**About this exercise**
According to the text on ECOWAS and commodities, how many nations make up the Economic Community of West African States?

**Provided text**
********************
The Economic Community of West African States (ECOWAS) consists of 15 nations, most of which may be described as commodity producers – and profoundly so. As can be seen in tables 1 and 2 below, foreign exchange revenues for ECOWAS countries, from the largest to the smallest, are still greatly influenced by primary commodities. In most instances, there is an outsized effect on government revenues and jobs to be taken into account as well.
    
This remains the case despite the last decade and a half’s dramatically increased annual FDI and portfolio investment inflows (premised in part on perceived changes in technology, demography and consumption patterns in the ECOWAS countries rather than their natural resource wealth). As such, examining international price volatility of commodities, the impact on local entities and how those entities would respond, should be a strategic priority for ECOWAS member states and companies operating in the sub-region. Particularly given the direction and quantum of change in recent years, and the choppy outlook going forward.
********************
**Provided data**
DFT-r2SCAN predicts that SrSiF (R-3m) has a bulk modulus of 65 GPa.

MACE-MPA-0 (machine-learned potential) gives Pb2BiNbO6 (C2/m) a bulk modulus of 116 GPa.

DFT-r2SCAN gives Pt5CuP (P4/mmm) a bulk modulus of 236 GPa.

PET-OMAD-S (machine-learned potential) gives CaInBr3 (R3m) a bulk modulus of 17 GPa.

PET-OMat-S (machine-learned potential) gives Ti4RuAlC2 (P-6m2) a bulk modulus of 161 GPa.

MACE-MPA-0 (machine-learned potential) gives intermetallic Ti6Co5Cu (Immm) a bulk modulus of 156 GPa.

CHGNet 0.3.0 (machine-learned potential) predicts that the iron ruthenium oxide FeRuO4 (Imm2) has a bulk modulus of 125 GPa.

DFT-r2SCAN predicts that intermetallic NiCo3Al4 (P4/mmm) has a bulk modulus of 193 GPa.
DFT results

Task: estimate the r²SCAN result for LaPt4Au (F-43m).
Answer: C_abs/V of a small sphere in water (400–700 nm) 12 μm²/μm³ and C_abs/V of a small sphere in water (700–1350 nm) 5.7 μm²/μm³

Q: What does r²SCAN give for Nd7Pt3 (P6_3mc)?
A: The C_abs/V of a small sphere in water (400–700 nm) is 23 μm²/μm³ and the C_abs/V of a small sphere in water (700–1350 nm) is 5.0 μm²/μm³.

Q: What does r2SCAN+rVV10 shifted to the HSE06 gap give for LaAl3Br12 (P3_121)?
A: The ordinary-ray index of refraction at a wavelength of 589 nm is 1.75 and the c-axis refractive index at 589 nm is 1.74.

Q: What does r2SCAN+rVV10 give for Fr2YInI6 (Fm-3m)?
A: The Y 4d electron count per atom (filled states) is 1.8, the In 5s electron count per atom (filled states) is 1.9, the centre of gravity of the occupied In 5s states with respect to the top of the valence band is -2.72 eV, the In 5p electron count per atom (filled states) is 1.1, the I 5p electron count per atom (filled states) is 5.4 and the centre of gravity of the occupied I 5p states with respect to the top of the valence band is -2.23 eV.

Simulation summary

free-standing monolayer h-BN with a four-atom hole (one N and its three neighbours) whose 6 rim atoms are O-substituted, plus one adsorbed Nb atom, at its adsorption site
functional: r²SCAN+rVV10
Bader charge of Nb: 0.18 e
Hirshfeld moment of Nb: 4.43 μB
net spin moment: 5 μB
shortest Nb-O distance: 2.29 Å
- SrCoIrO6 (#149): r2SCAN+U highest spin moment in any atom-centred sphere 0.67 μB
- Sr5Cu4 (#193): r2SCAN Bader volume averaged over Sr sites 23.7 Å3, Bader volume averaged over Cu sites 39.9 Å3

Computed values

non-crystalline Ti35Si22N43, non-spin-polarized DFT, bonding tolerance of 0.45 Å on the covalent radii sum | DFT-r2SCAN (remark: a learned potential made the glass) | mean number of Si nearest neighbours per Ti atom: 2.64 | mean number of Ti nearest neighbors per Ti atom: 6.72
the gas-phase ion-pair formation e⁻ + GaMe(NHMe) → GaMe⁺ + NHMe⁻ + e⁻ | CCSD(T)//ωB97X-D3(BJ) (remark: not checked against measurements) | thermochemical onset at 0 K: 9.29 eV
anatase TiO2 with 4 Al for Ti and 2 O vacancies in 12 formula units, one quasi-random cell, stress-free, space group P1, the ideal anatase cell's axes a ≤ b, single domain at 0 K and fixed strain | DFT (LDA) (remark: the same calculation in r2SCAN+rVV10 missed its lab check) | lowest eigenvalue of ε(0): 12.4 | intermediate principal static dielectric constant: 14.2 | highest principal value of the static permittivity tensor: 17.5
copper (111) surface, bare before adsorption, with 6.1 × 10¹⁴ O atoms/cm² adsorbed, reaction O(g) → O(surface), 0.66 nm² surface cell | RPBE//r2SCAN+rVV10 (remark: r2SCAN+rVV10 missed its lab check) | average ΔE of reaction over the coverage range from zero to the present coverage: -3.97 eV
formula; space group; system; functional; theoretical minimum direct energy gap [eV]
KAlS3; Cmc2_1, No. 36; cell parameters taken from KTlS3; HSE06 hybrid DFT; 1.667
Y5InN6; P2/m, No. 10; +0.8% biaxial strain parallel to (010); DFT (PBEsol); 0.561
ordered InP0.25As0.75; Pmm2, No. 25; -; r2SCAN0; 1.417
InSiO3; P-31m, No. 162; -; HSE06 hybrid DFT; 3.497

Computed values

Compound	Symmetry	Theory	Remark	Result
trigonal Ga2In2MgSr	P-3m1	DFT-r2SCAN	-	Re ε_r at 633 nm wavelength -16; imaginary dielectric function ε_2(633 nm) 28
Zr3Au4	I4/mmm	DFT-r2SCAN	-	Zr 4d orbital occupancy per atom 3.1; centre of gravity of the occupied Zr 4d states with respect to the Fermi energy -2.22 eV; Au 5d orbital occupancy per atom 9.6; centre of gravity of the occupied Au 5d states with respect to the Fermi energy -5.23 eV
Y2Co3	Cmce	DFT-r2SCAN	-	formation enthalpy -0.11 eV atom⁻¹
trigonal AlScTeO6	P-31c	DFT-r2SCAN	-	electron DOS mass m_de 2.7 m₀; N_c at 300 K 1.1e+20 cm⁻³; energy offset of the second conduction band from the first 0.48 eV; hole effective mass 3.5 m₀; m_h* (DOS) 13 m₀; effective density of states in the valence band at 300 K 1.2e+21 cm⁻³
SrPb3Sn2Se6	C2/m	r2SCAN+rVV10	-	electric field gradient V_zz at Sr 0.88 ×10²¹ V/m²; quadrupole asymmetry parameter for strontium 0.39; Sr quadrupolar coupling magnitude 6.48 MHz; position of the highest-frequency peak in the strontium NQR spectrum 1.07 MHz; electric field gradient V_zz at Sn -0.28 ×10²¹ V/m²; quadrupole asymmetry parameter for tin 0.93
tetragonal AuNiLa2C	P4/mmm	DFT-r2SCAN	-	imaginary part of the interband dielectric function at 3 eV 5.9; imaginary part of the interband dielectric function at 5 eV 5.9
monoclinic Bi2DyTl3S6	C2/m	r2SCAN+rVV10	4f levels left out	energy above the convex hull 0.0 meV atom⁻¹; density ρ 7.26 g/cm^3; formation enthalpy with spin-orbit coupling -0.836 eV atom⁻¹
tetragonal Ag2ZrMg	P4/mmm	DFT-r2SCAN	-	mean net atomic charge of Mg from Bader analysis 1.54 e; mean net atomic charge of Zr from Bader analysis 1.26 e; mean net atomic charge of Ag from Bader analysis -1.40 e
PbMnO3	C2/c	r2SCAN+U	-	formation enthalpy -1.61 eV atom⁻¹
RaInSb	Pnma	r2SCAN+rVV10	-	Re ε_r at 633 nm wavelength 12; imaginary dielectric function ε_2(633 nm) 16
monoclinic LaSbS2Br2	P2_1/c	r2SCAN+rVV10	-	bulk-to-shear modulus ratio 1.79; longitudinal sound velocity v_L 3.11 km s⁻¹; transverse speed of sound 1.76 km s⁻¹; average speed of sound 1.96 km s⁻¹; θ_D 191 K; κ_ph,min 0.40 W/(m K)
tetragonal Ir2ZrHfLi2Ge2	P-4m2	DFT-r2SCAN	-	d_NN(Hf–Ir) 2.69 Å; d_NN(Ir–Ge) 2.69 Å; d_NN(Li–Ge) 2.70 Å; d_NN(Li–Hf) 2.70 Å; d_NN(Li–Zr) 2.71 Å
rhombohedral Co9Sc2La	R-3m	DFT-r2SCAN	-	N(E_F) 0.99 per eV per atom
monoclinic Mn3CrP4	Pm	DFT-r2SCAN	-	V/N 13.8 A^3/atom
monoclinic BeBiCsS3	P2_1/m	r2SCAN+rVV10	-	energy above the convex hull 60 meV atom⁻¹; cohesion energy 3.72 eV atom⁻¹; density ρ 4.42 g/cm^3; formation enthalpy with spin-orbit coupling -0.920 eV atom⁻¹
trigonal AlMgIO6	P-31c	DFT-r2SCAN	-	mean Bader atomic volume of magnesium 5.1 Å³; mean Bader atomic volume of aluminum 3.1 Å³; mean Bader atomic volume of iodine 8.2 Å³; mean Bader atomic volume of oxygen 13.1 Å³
********************
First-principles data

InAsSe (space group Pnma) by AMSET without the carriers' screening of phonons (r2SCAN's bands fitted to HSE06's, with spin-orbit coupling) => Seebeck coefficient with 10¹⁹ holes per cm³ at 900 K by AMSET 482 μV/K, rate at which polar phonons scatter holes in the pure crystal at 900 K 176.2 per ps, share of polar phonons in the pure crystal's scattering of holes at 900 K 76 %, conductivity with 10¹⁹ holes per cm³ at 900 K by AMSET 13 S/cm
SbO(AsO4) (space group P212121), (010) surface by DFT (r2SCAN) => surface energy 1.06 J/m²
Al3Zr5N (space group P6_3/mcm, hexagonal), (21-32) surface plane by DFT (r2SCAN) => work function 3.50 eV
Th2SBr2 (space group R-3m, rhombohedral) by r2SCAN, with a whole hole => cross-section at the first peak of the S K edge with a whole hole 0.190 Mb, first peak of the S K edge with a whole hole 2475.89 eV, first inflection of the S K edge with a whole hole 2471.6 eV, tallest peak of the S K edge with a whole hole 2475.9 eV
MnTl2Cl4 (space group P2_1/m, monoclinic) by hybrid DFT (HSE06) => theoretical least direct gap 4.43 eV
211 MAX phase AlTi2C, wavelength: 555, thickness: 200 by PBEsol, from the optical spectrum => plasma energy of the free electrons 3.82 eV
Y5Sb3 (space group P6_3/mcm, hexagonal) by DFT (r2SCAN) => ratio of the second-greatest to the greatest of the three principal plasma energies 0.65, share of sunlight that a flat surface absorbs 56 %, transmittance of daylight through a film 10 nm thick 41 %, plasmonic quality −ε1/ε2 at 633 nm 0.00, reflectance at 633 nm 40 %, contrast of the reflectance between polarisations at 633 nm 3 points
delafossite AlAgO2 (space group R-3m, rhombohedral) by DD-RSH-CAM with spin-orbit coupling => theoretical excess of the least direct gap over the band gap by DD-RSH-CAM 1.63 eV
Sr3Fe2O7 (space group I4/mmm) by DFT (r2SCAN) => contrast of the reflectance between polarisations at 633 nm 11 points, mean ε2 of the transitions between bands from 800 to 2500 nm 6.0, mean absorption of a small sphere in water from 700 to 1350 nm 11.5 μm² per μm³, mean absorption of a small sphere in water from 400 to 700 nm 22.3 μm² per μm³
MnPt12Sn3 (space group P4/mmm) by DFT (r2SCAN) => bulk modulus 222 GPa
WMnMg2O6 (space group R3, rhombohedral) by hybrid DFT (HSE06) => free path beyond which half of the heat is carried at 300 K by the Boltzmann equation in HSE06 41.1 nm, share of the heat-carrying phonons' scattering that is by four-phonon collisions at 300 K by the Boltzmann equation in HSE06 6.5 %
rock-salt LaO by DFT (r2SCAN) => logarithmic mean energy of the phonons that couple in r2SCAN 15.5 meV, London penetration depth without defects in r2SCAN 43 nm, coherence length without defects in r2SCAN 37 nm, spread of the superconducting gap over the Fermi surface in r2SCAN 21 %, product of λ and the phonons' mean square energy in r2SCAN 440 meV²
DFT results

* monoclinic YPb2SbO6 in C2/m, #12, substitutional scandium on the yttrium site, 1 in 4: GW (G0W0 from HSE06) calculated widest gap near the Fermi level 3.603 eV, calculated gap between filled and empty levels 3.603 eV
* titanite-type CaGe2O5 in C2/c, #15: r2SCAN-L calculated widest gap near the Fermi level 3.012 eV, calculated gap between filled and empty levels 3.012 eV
********************
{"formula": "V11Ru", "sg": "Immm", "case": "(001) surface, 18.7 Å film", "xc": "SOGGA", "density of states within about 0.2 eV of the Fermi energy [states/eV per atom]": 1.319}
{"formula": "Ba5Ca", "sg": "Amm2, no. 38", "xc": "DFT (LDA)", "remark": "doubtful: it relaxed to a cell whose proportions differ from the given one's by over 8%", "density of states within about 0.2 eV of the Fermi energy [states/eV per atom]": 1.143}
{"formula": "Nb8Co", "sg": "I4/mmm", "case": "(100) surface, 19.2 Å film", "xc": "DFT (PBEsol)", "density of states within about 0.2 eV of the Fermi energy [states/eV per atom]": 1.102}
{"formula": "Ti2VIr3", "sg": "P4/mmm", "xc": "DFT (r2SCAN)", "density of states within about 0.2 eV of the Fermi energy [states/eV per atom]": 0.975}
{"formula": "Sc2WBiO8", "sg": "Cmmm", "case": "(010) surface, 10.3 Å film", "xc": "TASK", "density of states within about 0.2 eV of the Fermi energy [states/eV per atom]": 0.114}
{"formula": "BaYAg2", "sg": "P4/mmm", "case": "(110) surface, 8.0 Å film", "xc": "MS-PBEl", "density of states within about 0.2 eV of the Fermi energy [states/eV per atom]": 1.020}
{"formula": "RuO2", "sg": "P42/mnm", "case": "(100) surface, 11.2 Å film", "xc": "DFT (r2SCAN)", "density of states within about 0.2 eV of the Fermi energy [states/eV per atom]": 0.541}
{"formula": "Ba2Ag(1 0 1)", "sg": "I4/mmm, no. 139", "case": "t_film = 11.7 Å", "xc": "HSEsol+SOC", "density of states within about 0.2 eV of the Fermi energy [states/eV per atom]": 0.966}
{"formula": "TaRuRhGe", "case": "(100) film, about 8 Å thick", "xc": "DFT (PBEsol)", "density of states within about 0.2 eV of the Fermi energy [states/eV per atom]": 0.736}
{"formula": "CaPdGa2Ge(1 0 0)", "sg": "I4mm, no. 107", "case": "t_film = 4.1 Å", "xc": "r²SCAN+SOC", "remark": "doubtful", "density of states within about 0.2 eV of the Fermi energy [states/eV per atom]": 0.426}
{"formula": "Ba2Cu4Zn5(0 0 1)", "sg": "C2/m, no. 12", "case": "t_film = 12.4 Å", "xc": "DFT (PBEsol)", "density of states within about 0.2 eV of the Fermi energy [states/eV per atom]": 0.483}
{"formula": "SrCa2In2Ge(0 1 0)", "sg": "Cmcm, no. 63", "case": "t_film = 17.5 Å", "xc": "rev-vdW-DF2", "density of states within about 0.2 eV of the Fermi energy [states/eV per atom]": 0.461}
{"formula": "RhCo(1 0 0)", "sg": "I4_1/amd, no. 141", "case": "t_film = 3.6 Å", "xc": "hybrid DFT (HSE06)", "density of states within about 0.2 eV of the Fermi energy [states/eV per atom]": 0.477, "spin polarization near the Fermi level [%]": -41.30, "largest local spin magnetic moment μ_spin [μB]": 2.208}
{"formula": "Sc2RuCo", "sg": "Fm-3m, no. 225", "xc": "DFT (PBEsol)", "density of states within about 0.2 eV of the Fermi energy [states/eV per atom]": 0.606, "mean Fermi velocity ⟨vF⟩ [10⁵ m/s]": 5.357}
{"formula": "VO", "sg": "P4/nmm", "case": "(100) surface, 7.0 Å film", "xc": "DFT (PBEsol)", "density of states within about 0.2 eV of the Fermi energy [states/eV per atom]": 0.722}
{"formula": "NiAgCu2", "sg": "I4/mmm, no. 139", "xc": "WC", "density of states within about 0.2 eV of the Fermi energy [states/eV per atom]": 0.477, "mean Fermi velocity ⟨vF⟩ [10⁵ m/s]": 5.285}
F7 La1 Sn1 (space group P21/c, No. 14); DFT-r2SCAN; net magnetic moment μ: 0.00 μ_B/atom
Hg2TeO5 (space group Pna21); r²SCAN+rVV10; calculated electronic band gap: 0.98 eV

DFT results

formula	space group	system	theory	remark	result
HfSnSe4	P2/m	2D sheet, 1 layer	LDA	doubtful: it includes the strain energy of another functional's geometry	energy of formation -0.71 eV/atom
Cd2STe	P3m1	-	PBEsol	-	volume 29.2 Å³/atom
********************
**Response to this exercise**
15 nations.